Handfuls of red, ripe New Girl tomatoes and Black Krims just picked from the kitchen garden. Along with a motley mix of red and green leafy mesclun.
Soft, plump pan de sal rolls just out of the oven. Made from scratch.
Crisp strips of bacon. Cured with the sweetness of maple and bourbon. Cured at home.
These are the makings of a great meal, in our book.
You know it’s summer in our home when there are BLTs in the kitchen: home-cured bacon with homegrown lettuce and tomatoes in homemade pan de sal. These BLTs are our summer tradition, our first taste of our proudly homegrown tomatoes, our way of warmly welcoming the season’s sweet bounty.
Home-cured Bacon Recipe
Recipe adapted from The New York Times
2-1/2 pounds pork belly, squared off, rind removed
2-1/2 tablespoons kosher salt
1/4 cup maple syrup or honey
2 tablespoons bourbon or apple cider
Place pork belly in a large Ziploc bag. Add salt, maple syrup, and bourbon. Rub the cure into the pork belly, turning the bag over and over while pressing the cure into the meat. Close the bag, squeezing out as much air as you can and refrigerate for seven days. Each day, flip the bag over and press the cure into the meat.
After seven days, wash the cure off the meat, rinsing thoroughly. Pat the bacon dry with paper towels and set it on a rack over a baking sheet. Allow the bacon to air-dry in the refrigerator for 6 to 24 hours.
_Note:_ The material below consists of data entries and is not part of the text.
O -2.091 3.63 -18.271
P -6.283 3.626 -18.185
P 2.094 3.629 -18.185
In -2.093 1.437 -17.516
In -3.991 4.725 -17.516
In -0.192 4.726 -17.511
Sb -2.096 1.241 -14.686
Sb -4.162 4.82 -14.686
Sb -0.028 4.821 -14.682
Ga -4.203 2.411 -13.73
Ga 0.012 2.41 -13.732
Ga 4.188 2.434 -13.731
Sb -4.201 2.412 -11.096
Sb 0.012 2.409 -11.096
Sb 4.187 2.434 -11.096
Ga -2.094 3.628 -10.17
Ga -6.285 3.626 -10.13
Ga 2.092 3.628 -10.129
Sb -6.285 3.625 -7.503
Sb -2.093 3.629 -7.531
Sb 2.092 3.629 -7.503
Ga -2.096 1.215 -6.559
Ga -4.185 4.833 -6.559
Ga -0.007 4.834 -6.545
Sb -2.095 1.211 -3.937
Sb -4.188 4.836 -3.937
Sb -0.001 4.837 -3.92
Ga -4.186 2.421 -2.97
Ga 0 2.411 -2.971
Ga 4.183 2.423 -2.971
P -4.181 2.423 -0.62
P 0 2.406 -0.619
P 4.179 2.425 -0.619

O substituting for P (next to 4 In) in In2Ga5P3Sb4 (Cm), 1 in 9, spin-polarized, relaxed in r2SCAN+D4:
42
Lattice="-6.2864 3.6304 0 6.2856 3.629 0.0001 -2.0954 -1.2098 -23.8217" pbc="T T T"
P -4.165 2.435 -21.446
P -0.027 2.434 -21.445
P -2.097 6.019 -21.445
In 0 -0.001 -20.697
In 2.094 3.629 -20.697
In -2.096 3.63 -20.512
P 0.001 0.001 -18.166
O -2.092 3.632 -18.248
P 2.096 3.63 -18.166
In -2.093 1.436 -17.479
In -3.995 4.73 -17.479
In -0.191 4.73 -17.478
Sb -2.096 1.243 -14.651
Sb -4.163 4.824 -14.651
Sb -0.028 4.824 -14.649
Ga -4.202 2.414 -13.7
Ga 0.012 2.413 -13.7
Ga 4.19 2.433 -13.7
Sb -4.202 2.414 -11.07
Sb 0.011 2.411 -11.07
Sb 4.189 2.433 -11.069
Ga -6.287 3.629 -10.112
Ga -2.095 3.63 -10.149
Ga 2.093 3.63 -10.112
Sb -6.288 3.628 -7.489
Sb -2.095 3.63 -7.513
Sb 2.092 3.63 -7.488
Ga -2.096 1.215 -6.556
Ga -4.188 4.837 -6.556
Ga -0.006 4.836 -6.544
Sb -2.097 1.211 -3.934
Sb -4.191 4.838 -3.934
Sb -0.003 4.838 -3.919
Ga -4.187 2.422 -2.982
Ga 0 2.413 -2.982
Ga 4.184 2.423 -2.982
P -4.182 2.425 -0.631
P 0 2.407 -0.63
P 4.18 2.425 -0.63
Ga -2.068 3.646 0.001
Ga 2.067 3.645 0.002
Ga -0.001 7.227 0.002

Te substituting for P (next to 4 In) in In2Ga5P3Sb4 (Cm), 1 in 9, relaxed in r2SCAN:
42
Lattice="-6.393 3.7184 0.0096 6.3692 3.6773 -0.0192 -2.0683 -1.1941 -24.2824" pbc="T T T"
P -4.218 2.504 -22.012
P 0.081 2.491 -22.023
P 4.314 2.516 -22.032
In -2.065 3.747 -21.435
In 0.074 0.043 -21.206
In 2.19 3.733 -21.215
P 0.055 0.032 -18.596
P 2.171 3.723 -18.606
Te -2.079 3.739 -18.535
In -2.063 1.016 -17.574
In 1.964 1.396 -17.584
In 0.294 5.109 -17.573
Sb -2.115 1.242 -14.761
Sb 2.133 1.238 -14.771
Sb 0.003 4.941 -14.769
Ga -4.242 2.49 -13.822
Ga 0.02 2.477 -13.831
Ga 4.27 2.47 -13.84
Sb -4.255 2.483 -11.177
Sb -0.011 2.47 -11.186
Sb -2.144 6.165 -11.186
Ga 0.011 0.006 -10.26
Ga 2.126 3.697 -10.269
Ga -2.129 3.71 -10.245
Sb -0.004 -0.002 -7.612
Sb -2.142 3.703 -7.603
Sb 2.112 3.688 -7.622
Ga -2.127 1.24 -6.68
Ga 2.126 1.229 -6.69
Ga -0.009 4.934 -6.693
Sb -0.02 4.928 -4.05
Sb -2.136 1.236 -4.035
Sb 2.118 1.223 -4.045
Ga -4.262 2.479 -3.11
Ga -0.006 2.469 -3.119
Ga -2.143 6.17 -3.119
P -0.002 2.475 -0.754
P -2.135 6.17 -0.754
P -4.264 2.478 -0.745
Ga 0.017 0.029 -0.125
Ga -2.14 3.704 -0.125
Ga 2.149 3.691 -0.135

Te substituting for P (next to 4 In) in In2Ga5P3Sb4 (Cm), 1 in 9, relaxed in PBEsol:
42
Lattice="-6.368 3.7013 0.0086 6.3466 3.6642 -0.0172 -2.0664 -1.193 -24.1673" pbc="T T T"
P -4.212 2.487 -21.899
P 0.072 2.475 -21.909
P 4.288 2.501 -21.918
In -2.067 3.725 -21.322
In 0.062 0.037 -21.102
In 2.171 3.712 -21.111
P 0.047 0.027 -18.509
P 2.155 3.704 -18.518
Te -2.079 3.718 -18.442
In -2.065 1.008 -17.5
In 1.949 1.384 -17.508
In 0.28 5.08 -17.5
Sb -2.106 1.238 -14.701
Sb 2.127 1.234 -14.71
Sb 0.005 4.921 -14.71
Ga -4.225 2.479 -13.767
Ga 0.021 2.467 -13.775
Ga 4.256 2.461 -13.783
Sb -4.233 2.475 -11.133
Sb -0.007 2.463 -11.14
Sb -2.13 6.14 -11.14
Ga 0.014 0.009 -10.217
Ga -2.117 3.696 -10.198
Ga 2.123 3.684 -10.225
Sb 0 0.001 -7.579
Sb -2.13 3.689 -7.566
Sb 2.109 3.676 -7.587
Ga 2.121 1.227 -6.654
Ga -0.004 4.916 -6.659
Ga -2.115 1.236 -6.646
Sb -2.128 1.23 -4.011
Sb 2.109 1.219 -4.02
Sb -0.019 4.908 -4.027
Ga -4.247 2.467 -3.087
Ga -0.007 2.459 -3.095
Ga -2.133 6.143 -3.095
P -4.251 2.465 -0.728
P -0.005 2.465 -0.736
P -2.128 6.142 -0.736
Ga 0.013 0.024 -0.122
Ga -2.133 3.687 -0.121
Ga 2.136 3.676 -0.13

Te substituting for P (next to 4 In) in In2Ga5P3Sb4 (Cm), 1 in 9, relaxed in r2SCAN+D4:
42
Lattice="-6.3672 3.7028 0.009 6.3441 3.6628 -0.0181 -2.0631 -1.1911 -24.1757" pbc="T T T"
P -4.204 2.492 -21.915
P 0.08 2.48 -21.926
P 4.294 2.505 -21.935
In -2.059 3.731 -21.342
In 0.071 0.042 -21.115
In 2.179 3.717 -21.124
P 0.054 0.031 -18.516
Te -2.071 3.724 -18.453
P 2.161 3.707 -18.525
In -2.057 1.012 -17.499
In 1.955 1.389 -17.508
In 0.292 5.088 -17.496
Sb -2.109 1.236 -14.697
Sb 2.123 1.232 -14.706
Sb 0 4.919 -14.705
Ga -4.228 2.478 -13.762
Ga 0.017 2.465 -13.77
Ga 4.251 2.459 -13.779
Sb -4.239 2.472 -11.128
Sb -0.013 2.459 -11.136
Sb -2.137 6.138 -11.136
Ga 0.009 0.005 -10.214
Ga -2.123 3.694 -10.199
Ga 2.116 3.681 -10.223
Sb -0.005 -0.002 -7.578
Sb -2.135 3.687 -7.568
Sb 2.102 3.673 -7.587
Ga 2.116 1.224 -6.658
Ga -0.01 4.914 -6.662
Ga -2.12 1.234 -6.649
Sb -2.128 1.231 -4.016
Sb 2.109 1.218 -4.025
Sb -0.02 4.908 -4.031
Ga -4.245 2.468 -3.095
Ga -0.006 2.459 -3.103
Ga -2.134 6.144 -3.103
P -4.247 2.467 -0.738
P -0.001 2.466 -0.747
P -2.125 6.145 -0.747
Ga 0.018 0.029 -0.127
Ga -2.131 3.689 -0.127
Ga 2.141 3.677 -0.136

Te substituting for P (next to 4 In) in In2Ga5P3Sb4 (Cm), 1 in 9, relaxed in HSE06:
42
Lattice="-6.4011 3.6945 -0.0014 6.4021 3.6962 0.0028 -2.1419 -1.2366 -24.2472" pbc="T T T"
P -4.297 2.446 -21.97
P 0.016 2.446 -21.969
P 4.261 2.486 -21.968
In -2.14 3.691 -21.4
In -0.007 -0.004 -21.171
In 2.127 3.692 -21.169
P -0.005 -0.003 -18.559
P 2.129 3.693 -18.557
Te -2.139 3.692 -18.501
In -2.139 0.964 -17.559
In 1.9 1.361 -17.558
In 0.221 5.054 -17.559
Sb -2.138 1.224 -14.753
Sb 2.125 1.232 -14.751
Sb 0.002 4.928 -14.752
Ga -4.276 2.458 -13.817
Ga -0.001 2.459 -13.816
Ga 4.263 2.465 -13.814
Sb -4.265 2.464 -11.168
Sb -0.009 2.465 -11.166
Sb -2.136 6.15 -11.166
Ga -0.004 -0.002 -10.244
Ga -2.138 3.692 -10.228
Ga 2.131 3.693 -10.243
Sb -0.002 0 -7.597
Sb -2.136 3.693 -7.586
Sb 2.133 3.694 -7.595
Ga -2.136 1.228 -6.666
Ga 2.129 1.232 -6.665
Ga 0 4.927 -6.671
Sb -2.134 1.231 -4.023
Sb 2.133 1.232 -4.022
Sb 0.001 4.927 -4.029
Ga -4.27 2.461 -3.101
Ga -0.001 2.467 -3.1
Ga -2.131 6.156 -3.1
P -4.275 2.459 -0.733
P -0.001 2.472 -0.731
P -2.126 6.153 -0.731
Ga -0.001 0.019 -0.132
Ga -2.151 3.685 -0.132
Ga 2.15 3.685 -0.131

Preheat the oven to 225 degrees F. Roast pork belly in the oven to an internal temperature of 150 degrees F, about one to one-and-a-half hours. Chill bacon well in the refrigerator, then slice thin or thick to preference or cut into chunks. Bacon will keep for three weeks in the refrigerator and three months in the freezer. To store wrap bacon in parchment paper, then wrap in plastic wrap or foil and place in a Ziploc bag.
Lay out slices of bacon on a baking sheet, fitting as many as you can without having them overlap each other. Place the baking sheet in the oven. Turn the oven on to 425 degrees F.
Bake the bacon to the desired crispiness. Start keeping an eye on them after about 15 minutes to avoid burning. Use a flat spatula to lift bacon slices, then pour the bacon fat into a small bowl for future use or for proper disposal after it has cooled and has hardened.